ROMOS emits drift-free orientation and position data in millimeters to a host device or processor. Unlike conventional Inertial Measurement Units (IMUs), additional external reference signal(s) are not required to compensate for drift error. Position data is generated at a high rate through internal MEMS based inertial sensors for direct use in the host application. ROMOS comes feature-packed out-of-the box with communications and electrical compatibility with conventional IMUs minimizing design-time for Engineers.
Orientation is established via complex computations in multidimensional vector-space and projected onto 3D Euclidean space.
Using higher dimensional computations with back-propagation, Drift is also eliminated from positional data.
Once initialized, ROMOS will experience a maximum of 0.5mm static variance offset from true position data over its operational lifetime.
ROMOS employs fast-mode SPI, I2C, or UART signals for immediate communication compatibility with existing boards and architecture.
ROMOS is designed with minimal real-estate per package type with a range of compact form factors to suit all applications.

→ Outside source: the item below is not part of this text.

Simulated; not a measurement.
{"material": "amorphous Si₇₀Y₃₀ oxynitride with 40% N", "family": "silicate, aluminate and oxynitride glasses", "design": {"Al": 0, "Mg": 0, "Sr": 0, "La": 0, "Y": 30, "Sc": 0, "Ta": 0, "Ti": 0, "nitrogen": 40}, "nominal_atomic_percent": {"Si": 27.54, "Y": 11.8, "O": 36.39, "N": 24.26}, "method": "One small cell of this glass, which a learned potential quenched from the melt. r²SCAN in the DFT code relaxed the atoms without spin, in a cell whose volume the potential had set, and HSE06 was run on the result. A gap lies between a cell's highest filled and lowest empty levels at Γ, so tail and defect states count. The formation energy is from the elements' crystals and O₂ and N₂ molecules, with no correction. The quench is many orders of magnitude faster than any real melt's, and the glass has no hydrogen or pores, so a deposited film may be denser or lighter. This composition may crystallise, unmix or lose nitrogen when it is really melted.", "check_against_measurements": "None of these values has been checked against measurements.", "atoms_in_the_cell": {"N": 19, "O": 29, "Si": 22, "Y": 9}, "shows_crystalline_order": false, "formation_energy_ev_per_atom": -2.357, "r2scan_gap_ev": 3.108, "hse06_gap_ev": 3.972, "relaxation": {"converged": true, "steps": 15, "energy_change_ev": -0.18, "largest_force_left_ev_per_angstrom": 0.051}, "structure_from_the_learned_potential": {"cubic_cell_side_angstrom": 10.046, "positions_angstrom": {"N": [[5.037, 8.553, 8.986], [7.92, 6.701, 3.718], [2.626, 6.17, 4.64], [4.94, 0.734, 6.015], [6.392, 1.322, 8.468], [4.338, 6.635, 7.146], [2.431, 3.839, 8.986], [7.896, 8.874, 1.742], [8.829, 2.664, 7.931], [3.29, 4.06, 6.226], [8.707, 9.435, 4.257], [6.329, 8.236, 5.319], [0.523, 4.94, 7.183], [6.385, 2.801, 5.779], [7.644, 1.441, 2.779], [0.341, 8.524, 0.168], [5.654, 5.416, 5.032], [7.375, 3.188, 0.468], [2.733, 6.903, 9.432]], "O": [[8.649, 0.704, 9.947], [0.956, 8.098, 5.739], [7.448, 4.082, 3.372], [1.09, 5.763, 0.699], [6.17, 5.831, 9.917], [9.26, 1.907, 5.256], [8.373, 5.477, 1.303], [5.3, 2.859, 2.398], [2.5, 8.799, 7.821], [5.592, 9.89, 3.397], [3.862, 1.029, 9.08], [1.325, 2.427, 6.884], [0.18, 7.552, 2.975], [2.628, 0.912, 1.795], [8.082, 8.331, 9.023], [3.552, 4.951, 1.055], [2.447, 3.126, 2.986], [7.568, 0.268, 6.452], [5.336, 7.147, 2.935], [2.563, 7.597, 1.86], [3.706, 8.818, 5.128], [8.162, 5.175, 8.638], [9.957, 4.873, 3.448], [2.487, 1.049, 4.506], [0.239, 0.286, 7.224], [8.515, 7.685, 6.51], [0.299, 1.285, 3.002], [5.8, 0.356, 0.852], [8.224, 4.784, 6.058]], "Si": [[6.222, 6.858, 4.23], [6.903, 2.855, 2.18], [1.906, 1.572, 3.062], [1.504, 7.438, 0.597], [7.869, 8.931, 5.662], [8.526, 5.322, 2.894], [1.964, 3.94, 7.33], [6.882, 4.245, 5.246], [5.147, 9.451, 4.948], [9.03, 4.338, 7.511], [8.776, 9.106, 0.224], [3.802, 5.677, 5.815], [9.834, 1.757, 6.809], [8.978, 1.065, 3.864], [7.472, 4.886, 0.08], [6.713, 0.055, 2.205], [2.472, 5.237, 9.852], [3.658, 7.739, 8.204], [6.349, 1.384, 6.713], [8.733, 8.159, 3.079], [5.265, 0.214, 9.285], [7.826, 1.933, 9.244]], "Y": [[2.758, 0.561, 6.799], [3.645, 2.49, 0.706], [2.024, 5.248, 2.79], [4.294, 2.702, 4.661], [0.267, 8.316, 7.825], [4.695, 7.088, 0.956], [0.163, 6.2, 5.318], [6.621, 7.105, 7.909], [2.069, 8.463, 3.928]]}}, "structure_relaxed_by_dft": {"cubic_cell_side_angstrom": 10.046, "positions_angstrom": {"N": [[5.014, 8.546, 9.004], [7.93, 6.696, 3.737], [2.656, 6.161, 4.604], [4.964, 0.744, 6.008], [6.439, 1.271, 8.484], [4.326, 6.652, 7.14], [2.442, 3.835, 8.968], [7.908, 8.88, 1.751], [8.849, 2.658, 7.934], [3.3, 4.049, 6.211], [8.721, 9.422, 4.254], [6.317, 8.245, 5.31], [0.555, 4.915, 7.149], [6.357, 2.828, 5.895], [7.637, 1.441, 2.794], [0.337, 8.524, 0.156], [5.642, 5.449, 5.084], [7.395, 3.195, 0.44], [2.702, 6.904, 9.406]], "O": [[8.673, 0.731, 10.001], [0.926, 8.03, 5.728], [7.435, 4.089, 3.183], [1.08, 5.765, 0.682], [6.171, 5.81, 9.874], [9.283, 1.908, 5.248], [8.371, 5.575, 1.263], [5.307, 2.824, 2.347], [2.502, 8.824, 7.791], [5.582, 9.888, 3.391], [3.898, 1.029, 9.08], [1.337, 2.399, 6.886], [0.179, 7.539, 2.94], [2.63, 0.903, 1.796], [8.072, 8.398, 9.014], [3.521, 4.948, 1.037], [2.468, 3.121, 2.957], [7.567, 0.277, 6.417], [5.352, 7.103, 2.932], [2.569, 7.578, 1.853], [3.695, 8.843, 5.147], [8.255, 5.192, 8.687], [9.924, 4.864, 3.422], [2.516, 1.107, 4.512], [0.209, 0.272, 7.207], [8.497, 7.706, 6.529], [0.317, 1.255, 3.004], [5.82, 0.353, 0.86], [8.186, 4.851, 6.179]], "Si": [[6.24, 6.856, 4.229], [6.918, 2.861, 2.152], [1.919, 1.571, 3.064], [1.494, 7.442, 0.603], [7.869, 8.931, 5.65], [8.495, 5.311, 2.848], [1.985, 3.903, 7.314], [6.782, 4.32, 5.551], [5.131, 9.458, 4.943], [9.086, 4.337, 7.565], [8.79, 9.121, 0.232], [3.782, 5.684, 5.827], [9.845, 1.746, 6.799], [8.989, 1.058, 3.857], [7.491, 4.904, 0.073], [6.719, 0.057, 2.219], [2.444, 5.239, 9.832], [3.633, 7.746, 8.196], [6.358, 1.364, 6.745], [8.748, 8.148, 3.073], [5.281, 0.195, 9.31], [7.854, 1.928, 9.255]], "Y": [[2.791, 0.573, 6.805], [3.624, 2.501, 0.701], [1.983, 5.225, 2.765], [4.29, 2.696, 4.616], [0.269, 8.31, 7.819], [4.657, 7.022, 0.961], [0.058, 6.194, 5.29], [6.582, 7.164, 7.919], [2.088, 8.37, 3.952]]}}, "run_times": ["a learned potential's quench at 7 K/ps in LAMMPS, 4 melts to a run, 4 runs (399 atoms): 4,583 to 5,298 s each on 4 vCPUs (AMD EPYC).", "a learned potential's quench of 6 small cells in LAMMPS (79 atoms): 257 s on 4 vCPUs (AMD EPYC).", "r²SCAN relaxation, 6 runs (79 to 81 atoms): 21 to 107 s each on 16 vCPUs (AMD EPYC).", "r²SCAN single point, 6 runs (79 to 81 atoms): 6 to 12 s each on 16 vCPUs (AMD EPYC, Intel Xeon).", "HSE06 single point, 6 runs (79 to 81 atoms): 11 to 25 s each on 16 vCPUs (AMD EPYC)."]}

ROMOS is designed with modularity in mind. Protocols and IOs can be customized to meet new specifications for fast design-to-production time.
Long-term sustained location tracking enabled by ROMOS, in the absence of GPS or other external reference systems, unveils new dimensions and solutions for a wide range of applications.
ROMOS opens the possibility of circumnavigating the globe without GPS, creating the World's first Terrestrial Positioning System (TPS).
Automobiles gain low-latency and high-accuracy positioning with ROMOS for autonomous-vehicle perception systems.
Robotics applications requiring precise movements, especially in GPS denied zones, can operate with ROMOS freely.
Consumers benefit by moving freely through their surroundings with accurate location tracking for apps such as augmented and virtual reality.
ROMOS provisions a low-cost redundant position-estimation module for transponders on Airplanes, Drones, or UAVs.
Satellites requiring precise orbital tracking can greatly enhance position estimates improving ground and aerial services.
With ROMOS, be informed of your dependents' exact whereabouts for safety and peace-of-mind.
Enhance personnel safety and rescue by accurately tracking 3D movements of first-responders within buildings and elevations where GPS is denied.
This video demonstrates the tracking accuracy of ROMOS IMU without a GPS signal while walking in an office building. ROMOS signal (Red) is received on a PC running a Unity Application and superimposed on a one-to-one scale 3D model of the space, live. Absolutely no pre-mapping of the indoor space was performed.
ROMOS is a self-tracking (inside-out) IMU that does not require an external signal to track an object's movements.
This video demonstrates the tracking accuracy of a ROMOS (top-right in video) IMU, in the absence of a GPS signal, while driving through a tunnel. In comparison, a Google Maps App (bottom-right in video) relying on a GPS signal and conventional IMU stops tracking and freezes when entering the tunnel.
Blue lines illustrate the path of a vehicle as detected by ROMOS and plotted on an offline map. No GPS or internet signal was used during this 40 km trek through the City of Mississauga in Canada. ROMOS is capable of detecting lane-level changes in the movement of a vehicle, placing high-accuracy autonomous driving within a short reach of the future.